REQUIRED WORK:
Does each of these statements agree with the text on well spacing below? Reply yes or no for each and quote the deciding words exactly.
1. The speaker is willing to comment on other people's work.
2. Liquid contents in the product stream get higher as you go north in the play.
3. Interference is less likely in rock that is really good and has higher porosity.

PASSAGE FOR REVIEW:
------------
Well, let me make a couple of comments about that. No, I won’t comment on other people’s work and I’m sure that they’re doing fine technical work. First of all, as we indicated this is one spacing test that we have data on and we may get other data as we go forward. I feel fairly confident with the 900 foot type spacing that we’ve talked about in the Galvan area, which is really what you’re focused on. Secondly, I think as you go north in the play you get to higher liquid contents in a product stream. And clearly, if you start to look at the economics of accelerating higher revenue per M product, the economics of acceleration get better. So, even if you had an EUR impact and even it was similar to ours, as you go north, you can probably tolerate that and still have acceptable economics; you could very well. I’m not – I haven’t done the math, but I’m assuming that you potentially could. I think it’s clear that where you get into the rock that’s really good rock, has higher porosity, and potentially better productivity, that you’re more likely to have interference, and I think that’s what our model predicted, that’s what we see. What other people see, I really can’t comment on. Brian Lively – Tudor Pickering Holt: Okay. That’s helpful for context. Last question from me, you guys are adequately capitalized. But given your discipline and the outspend for 2012, are you guys looking at other options to raise cash like via asset sales or anything like that or are you comfortable with just where the revolver stands now?
------------
SUPPLIED RECORDS:
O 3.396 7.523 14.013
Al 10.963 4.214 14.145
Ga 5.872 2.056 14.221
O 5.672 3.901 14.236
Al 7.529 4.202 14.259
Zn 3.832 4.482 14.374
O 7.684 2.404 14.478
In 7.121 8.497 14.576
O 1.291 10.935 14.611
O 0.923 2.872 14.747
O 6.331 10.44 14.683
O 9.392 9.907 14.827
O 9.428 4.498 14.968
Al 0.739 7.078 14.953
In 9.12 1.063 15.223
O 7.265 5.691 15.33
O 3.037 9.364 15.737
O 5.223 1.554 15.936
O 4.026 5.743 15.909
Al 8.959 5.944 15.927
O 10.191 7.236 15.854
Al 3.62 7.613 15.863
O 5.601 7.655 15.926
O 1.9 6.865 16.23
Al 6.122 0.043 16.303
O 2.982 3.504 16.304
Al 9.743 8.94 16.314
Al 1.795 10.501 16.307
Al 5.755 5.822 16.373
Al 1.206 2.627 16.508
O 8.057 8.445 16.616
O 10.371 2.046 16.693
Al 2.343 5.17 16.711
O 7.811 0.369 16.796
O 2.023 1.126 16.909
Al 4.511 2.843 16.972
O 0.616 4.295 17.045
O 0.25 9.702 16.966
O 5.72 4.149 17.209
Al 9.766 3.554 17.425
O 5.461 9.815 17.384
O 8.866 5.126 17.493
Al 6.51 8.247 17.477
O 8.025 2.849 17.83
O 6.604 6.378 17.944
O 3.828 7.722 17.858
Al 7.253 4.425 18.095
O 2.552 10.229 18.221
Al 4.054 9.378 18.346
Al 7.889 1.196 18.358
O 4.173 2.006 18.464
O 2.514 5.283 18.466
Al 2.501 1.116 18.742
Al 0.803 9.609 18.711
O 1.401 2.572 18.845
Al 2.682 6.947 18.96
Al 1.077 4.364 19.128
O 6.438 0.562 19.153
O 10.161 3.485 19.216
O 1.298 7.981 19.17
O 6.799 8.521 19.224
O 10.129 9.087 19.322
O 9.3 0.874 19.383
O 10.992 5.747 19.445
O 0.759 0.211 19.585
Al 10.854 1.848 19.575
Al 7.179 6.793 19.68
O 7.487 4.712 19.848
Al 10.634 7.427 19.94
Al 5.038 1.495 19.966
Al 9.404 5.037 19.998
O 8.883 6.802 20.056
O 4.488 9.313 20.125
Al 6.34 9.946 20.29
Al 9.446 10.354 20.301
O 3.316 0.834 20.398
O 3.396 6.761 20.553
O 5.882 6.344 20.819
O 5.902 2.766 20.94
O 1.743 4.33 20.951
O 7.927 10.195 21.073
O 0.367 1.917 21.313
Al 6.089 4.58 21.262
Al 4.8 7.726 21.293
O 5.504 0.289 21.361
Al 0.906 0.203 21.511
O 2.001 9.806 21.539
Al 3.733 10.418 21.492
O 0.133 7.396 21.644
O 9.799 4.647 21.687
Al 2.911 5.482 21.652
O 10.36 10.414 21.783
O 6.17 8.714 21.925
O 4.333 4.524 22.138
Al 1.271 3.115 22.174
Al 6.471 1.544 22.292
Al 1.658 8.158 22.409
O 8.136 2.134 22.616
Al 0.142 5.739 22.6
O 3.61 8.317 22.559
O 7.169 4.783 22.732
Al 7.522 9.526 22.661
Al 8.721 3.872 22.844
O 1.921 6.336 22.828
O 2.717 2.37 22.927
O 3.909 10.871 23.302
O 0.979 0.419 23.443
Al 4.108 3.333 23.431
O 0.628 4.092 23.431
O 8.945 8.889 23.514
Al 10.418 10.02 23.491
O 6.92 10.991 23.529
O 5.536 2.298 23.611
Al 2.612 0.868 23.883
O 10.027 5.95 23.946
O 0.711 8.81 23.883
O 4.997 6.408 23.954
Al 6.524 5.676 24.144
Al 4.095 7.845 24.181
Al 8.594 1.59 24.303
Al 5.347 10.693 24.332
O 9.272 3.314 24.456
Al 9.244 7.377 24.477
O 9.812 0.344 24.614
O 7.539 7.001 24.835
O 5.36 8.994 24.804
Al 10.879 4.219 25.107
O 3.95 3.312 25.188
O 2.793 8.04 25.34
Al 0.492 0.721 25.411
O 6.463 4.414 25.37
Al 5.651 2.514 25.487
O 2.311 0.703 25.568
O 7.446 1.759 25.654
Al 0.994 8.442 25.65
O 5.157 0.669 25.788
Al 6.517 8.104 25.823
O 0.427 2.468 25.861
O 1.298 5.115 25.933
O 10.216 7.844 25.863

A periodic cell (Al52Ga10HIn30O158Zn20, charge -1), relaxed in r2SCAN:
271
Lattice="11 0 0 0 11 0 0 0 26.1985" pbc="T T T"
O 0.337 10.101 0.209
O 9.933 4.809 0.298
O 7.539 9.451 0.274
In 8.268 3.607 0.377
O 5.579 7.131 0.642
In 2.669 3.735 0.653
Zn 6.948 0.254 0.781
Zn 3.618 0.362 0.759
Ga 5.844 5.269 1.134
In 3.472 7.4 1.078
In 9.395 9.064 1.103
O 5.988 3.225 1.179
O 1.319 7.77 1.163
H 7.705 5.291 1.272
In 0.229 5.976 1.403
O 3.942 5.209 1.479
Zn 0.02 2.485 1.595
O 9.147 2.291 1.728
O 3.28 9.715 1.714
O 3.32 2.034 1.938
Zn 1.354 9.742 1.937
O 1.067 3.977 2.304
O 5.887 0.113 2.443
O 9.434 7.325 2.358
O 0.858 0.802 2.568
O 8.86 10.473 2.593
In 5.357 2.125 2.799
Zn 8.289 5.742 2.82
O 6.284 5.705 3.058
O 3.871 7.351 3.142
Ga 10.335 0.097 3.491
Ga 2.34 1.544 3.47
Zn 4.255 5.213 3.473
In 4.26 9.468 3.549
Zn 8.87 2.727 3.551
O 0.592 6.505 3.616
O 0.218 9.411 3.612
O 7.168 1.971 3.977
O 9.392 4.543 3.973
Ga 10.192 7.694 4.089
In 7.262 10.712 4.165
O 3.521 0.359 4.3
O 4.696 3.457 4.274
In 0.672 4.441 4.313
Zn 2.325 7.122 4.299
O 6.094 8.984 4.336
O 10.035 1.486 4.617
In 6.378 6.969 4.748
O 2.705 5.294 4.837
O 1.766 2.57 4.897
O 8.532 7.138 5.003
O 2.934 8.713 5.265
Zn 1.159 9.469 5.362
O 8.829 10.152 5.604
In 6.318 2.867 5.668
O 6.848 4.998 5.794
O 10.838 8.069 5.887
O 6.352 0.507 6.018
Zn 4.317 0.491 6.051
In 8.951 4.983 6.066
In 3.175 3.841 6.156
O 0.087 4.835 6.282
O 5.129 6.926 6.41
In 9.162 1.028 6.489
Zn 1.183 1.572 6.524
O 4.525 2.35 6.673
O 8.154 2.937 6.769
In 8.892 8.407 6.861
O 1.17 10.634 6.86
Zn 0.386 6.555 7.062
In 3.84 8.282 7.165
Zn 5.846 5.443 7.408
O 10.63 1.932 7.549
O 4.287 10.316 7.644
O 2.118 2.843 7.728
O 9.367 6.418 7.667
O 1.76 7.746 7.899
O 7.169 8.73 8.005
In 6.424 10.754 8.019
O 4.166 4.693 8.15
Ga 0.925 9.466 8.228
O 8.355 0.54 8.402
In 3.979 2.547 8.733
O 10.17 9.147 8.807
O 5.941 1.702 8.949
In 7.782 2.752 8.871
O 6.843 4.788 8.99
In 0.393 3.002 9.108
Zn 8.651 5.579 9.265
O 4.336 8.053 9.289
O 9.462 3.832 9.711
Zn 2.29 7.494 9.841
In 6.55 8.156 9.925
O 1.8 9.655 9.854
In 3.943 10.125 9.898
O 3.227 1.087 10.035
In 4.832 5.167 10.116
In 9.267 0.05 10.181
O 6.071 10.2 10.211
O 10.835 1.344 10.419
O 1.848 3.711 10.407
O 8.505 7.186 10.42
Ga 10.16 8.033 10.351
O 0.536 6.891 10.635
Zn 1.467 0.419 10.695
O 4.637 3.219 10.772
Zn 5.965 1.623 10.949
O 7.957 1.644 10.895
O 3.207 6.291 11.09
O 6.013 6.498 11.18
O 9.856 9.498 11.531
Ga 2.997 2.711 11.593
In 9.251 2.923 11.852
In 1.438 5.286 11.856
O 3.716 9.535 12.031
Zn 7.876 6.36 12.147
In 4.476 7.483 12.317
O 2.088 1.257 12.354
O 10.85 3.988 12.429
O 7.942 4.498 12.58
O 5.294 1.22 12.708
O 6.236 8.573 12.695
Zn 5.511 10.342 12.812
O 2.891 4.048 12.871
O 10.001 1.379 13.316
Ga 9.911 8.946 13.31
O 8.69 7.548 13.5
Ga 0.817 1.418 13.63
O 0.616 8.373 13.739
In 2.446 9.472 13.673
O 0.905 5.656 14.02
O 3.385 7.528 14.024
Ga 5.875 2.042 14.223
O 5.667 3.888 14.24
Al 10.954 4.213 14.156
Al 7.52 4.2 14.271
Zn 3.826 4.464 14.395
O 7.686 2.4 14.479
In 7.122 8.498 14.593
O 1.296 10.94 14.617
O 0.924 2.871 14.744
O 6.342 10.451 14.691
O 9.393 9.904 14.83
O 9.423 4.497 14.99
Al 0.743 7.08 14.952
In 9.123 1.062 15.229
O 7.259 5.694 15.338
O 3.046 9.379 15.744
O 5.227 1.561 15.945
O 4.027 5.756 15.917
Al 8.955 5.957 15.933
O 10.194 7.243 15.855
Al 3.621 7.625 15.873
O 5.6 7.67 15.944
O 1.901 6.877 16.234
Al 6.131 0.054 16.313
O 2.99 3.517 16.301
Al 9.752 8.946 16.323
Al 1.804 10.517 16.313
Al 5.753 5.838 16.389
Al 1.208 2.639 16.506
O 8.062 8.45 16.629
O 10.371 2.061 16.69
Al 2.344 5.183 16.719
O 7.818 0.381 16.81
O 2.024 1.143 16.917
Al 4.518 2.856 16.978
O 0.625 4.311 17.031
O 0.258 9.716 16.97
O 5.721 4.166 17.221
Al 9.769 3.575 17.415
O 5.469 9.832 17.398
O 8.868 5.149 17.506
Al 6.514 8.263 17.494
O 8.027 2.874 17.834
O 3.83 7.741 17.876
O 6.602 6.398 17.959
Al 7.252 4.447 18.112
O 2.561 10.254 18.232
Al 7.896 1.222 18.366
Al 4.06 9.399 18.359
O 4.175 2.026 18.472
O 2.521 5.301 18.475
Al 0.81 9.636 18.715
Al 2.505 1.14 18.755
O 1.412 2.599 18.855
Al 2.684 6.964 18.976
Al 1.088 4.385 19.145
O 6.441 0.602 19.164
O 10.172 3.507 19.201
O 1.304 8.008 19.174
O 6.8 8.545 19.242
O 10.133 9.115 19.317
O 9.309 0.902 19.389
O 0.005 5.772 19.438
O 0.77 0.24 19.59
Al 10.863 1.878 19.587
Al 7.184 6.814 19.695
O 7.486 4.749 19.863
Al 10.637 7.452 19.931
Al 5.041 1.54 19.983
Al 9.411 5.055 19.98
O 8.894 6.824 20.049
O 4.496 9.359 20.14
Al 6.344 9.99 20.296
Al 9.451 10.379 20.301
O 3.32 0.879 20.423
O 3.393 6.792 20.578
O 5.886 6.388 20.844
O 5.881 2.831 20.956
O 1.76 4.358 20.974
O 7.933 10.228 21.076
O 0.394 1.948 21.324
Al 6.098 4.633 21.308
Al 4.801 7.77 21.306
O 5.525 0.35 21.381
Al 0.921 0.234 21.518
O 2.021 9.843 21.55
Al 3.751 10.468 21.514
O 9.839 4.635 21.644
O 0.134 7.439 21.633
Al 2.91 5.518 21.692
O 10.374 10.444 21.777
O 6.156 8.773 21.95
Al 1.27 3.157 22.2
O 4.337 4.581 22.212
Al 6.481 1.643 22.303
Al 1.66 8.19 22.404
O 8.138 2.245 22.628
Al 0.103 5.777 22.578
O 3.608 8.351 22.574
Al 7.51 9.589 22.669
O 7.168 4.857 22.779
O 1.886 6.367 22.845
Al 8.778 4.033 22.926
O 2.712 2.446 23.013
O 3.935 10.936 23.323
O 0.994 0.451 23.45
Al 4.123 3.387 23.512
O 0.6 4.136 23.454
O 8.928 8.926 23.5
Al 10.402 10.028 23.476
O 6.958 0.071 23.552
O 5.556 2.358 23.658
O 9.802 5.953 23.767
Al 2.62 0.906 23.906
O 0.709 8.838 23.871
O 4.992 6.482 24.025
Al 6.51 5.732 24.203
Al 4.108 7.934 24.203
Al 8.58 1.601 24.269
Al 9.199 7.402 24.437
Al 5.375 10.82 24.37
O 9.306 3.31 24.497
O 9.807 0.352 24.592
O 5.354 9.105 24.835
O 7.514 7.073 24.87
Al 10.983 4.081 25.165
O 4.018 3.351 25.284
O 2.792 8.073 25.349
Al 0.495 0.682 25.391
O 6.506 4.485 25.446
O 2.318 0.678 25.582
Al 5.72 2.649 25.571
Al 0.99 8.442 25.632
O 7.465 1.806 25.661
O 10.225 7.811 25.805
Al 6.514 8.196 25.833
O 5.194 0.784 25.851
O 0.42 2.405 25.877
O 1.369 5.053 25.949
------------
EXERCISE SOLUTION:
1. No: "I won’t comment on other people’s work"
2. Yes: "as you go north in the play you get to higher liquid contents in a product stream"
3. No: "where you get into the rock that’s really good rock, has higher porosity, and potentially better productivity, that you’re more likely to have interference"